#### Exercise brief:
Decide whether each statement agrees with the opinion piece on Trump, Israel, and the Kurds, answering yes or no and quoting the exact words that settle it: (a) The drawdown of troops in Syria has opened a way for Turkey to assert itself. (b) Persecution of Christians in the region began only recently. (c) The writer accepts the view that the introduction of Turkey into the region further erodes Israel's defensive capabilities.

#### Source text:
########################################
21 Oct 2019

Trump, Israel, and the Kurds

 Well, President Trump is being roasted in the media for his drawdown of troops in Syria, which has created a pathway for Turkey to assert itself. He is also being roasted by some allies, including pro Israel folks.

But I do believe in the view that says Trump is wily and often moves quite a bit ahead of his opponents.

First, let’s look at the hand-wringing over the Kurds. They are an ancient people often maligned and persecuted by their neighbors. Iraq and Turkey in particular have damaged the Kurds for many years. 

It is also true that Christians in the region are being persecuted; this goes hand-in-hand with the apparent escape of some ISIS terrorists. Many Never Trumpers in the Evangelical world are, I think, using this Christian persecution issue to take yet another jab at Trump. Am I saying they are that craven and calculating? 

Yes, I am. 

However, Christians have been persecuted in the region since antiquity, and until very, very, very recently, nary a peep from Trump critics on this issue. Southern Baptist Convention [political] operatives like Russell Moore typically use issues like this to bash the President and his supporters. I’m all for supporting Christians in the region, but let’s put together a comprehensive and workable plan to do so. Let’s not use them as a political football, feigning compassion. Some of the most calculating, heartless people on the planet live in the evangelical leadership community. 

I digress. 

When Ataturk in Turkey persecuted the Kurds, some of the latter created a Marxist entity, the PKK, to combat all that. Thus, they evolved into a terror organization themselves. Trump is not wrong at all to point out that these internecine battles are chronic and ages-long. How much longer are we to police far-flung places with our blood and treasure? 

(The Iraqi area known as “Kurdistan” has adopted sharia law, which makes it an enemy of all decent people everywhere. I’m simply pointing out that the poor, maligned Kurds who are being “abandoned” by Trump, have some other elements to their makeup worth noting.) 

Now, how is this affecting Israel and her ability to defend herself? The hysteria now says that the introduction of Turkey into the region further erodes Israel’s defensive capabilities.

I disagree. 

When Israeli prime ministers say publicly sometimes that they can deal with any military reality in the region—and hint that they are light years ahead of their enemies—I believe them.
########################################
#### Stored data:
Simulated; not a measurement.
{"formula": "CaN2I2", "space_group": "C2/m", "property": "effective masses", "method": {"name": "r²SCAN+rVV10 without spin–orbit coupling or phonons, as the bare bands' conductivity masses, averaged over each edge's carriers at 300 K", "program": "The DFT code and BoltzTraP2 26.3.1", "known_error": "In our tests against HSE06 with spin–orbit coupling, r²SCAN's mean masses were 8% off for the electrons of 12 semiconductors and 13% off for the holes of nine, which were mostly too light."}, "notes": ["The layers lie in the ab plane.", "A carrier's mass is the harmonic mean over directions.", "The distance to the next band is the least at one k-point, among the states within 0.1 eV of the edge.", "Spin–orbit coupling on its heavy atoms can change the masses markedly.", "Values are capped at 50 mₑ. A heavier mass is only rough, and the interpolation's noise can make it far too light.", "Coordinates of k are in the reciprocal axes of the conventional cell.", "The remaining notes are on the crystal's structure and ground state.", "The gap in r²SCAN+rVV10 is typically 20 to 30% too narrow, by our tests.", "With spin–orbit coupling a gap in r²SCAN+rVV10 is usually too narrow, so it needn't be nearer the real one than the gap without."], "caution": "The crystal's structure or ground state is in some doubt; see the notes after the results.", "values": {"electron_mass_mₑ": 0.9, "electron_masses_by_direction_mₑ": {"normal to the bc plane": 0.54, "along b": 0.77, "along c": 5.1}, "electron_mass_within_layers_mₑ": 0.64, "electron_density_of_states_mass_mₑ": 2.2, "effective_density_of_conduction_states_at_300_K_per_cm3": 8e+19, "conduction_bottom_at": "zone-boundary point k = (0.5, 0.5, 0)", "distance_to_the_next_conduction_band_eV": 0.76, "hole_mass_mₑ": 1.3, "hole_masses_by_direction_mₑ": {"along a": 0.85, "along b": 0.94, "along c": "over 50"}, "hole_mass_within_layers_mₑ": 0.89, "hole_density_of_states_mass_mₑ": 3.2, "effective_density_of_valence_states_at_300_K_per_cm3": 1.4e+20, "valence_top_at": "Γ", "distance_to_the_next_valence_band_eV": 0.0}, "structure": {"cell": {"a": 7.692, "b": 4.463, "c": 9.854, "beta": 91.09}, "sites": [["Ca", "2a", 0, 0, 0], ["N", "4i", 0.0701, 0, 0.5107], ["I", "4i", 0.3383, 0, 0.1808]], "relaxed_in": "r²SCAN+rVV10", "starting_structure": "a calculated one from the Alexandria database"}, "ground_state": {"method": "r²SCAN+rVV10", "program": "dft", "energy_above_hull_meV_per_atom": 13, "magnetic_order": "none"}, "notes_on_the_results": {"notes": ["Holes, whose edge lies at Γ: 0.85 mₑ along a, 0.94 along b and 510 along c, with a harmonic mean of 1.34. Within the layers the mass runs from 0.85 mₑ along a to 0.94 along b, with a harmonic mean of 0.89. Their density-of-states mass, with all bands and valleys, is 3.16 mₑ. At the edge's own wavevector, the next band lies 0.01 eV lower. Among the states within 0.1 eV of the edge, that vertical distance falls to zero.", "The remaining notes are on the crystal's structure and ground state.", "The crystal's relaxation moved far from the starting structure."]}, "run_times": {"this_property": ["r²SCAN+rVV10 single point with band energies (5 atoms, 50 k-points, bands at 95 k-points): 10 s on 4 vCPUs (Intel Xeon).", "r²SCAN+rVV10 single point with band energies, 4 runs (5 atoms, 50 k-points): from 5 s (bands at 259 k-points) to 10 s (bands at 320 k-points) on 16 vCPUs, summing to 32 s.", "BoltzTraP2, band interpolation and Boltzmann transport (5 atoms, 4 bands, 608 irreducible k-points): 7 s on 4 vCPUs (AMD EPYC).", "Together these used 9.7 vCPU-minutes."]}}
########################################
#### Response to this exercise:
(a) Yes: "which has created a pathway for Turkey to assert itself"
(b) No: "Christians have been persecuted in the region since antiquity"
(c) No: "I disagree."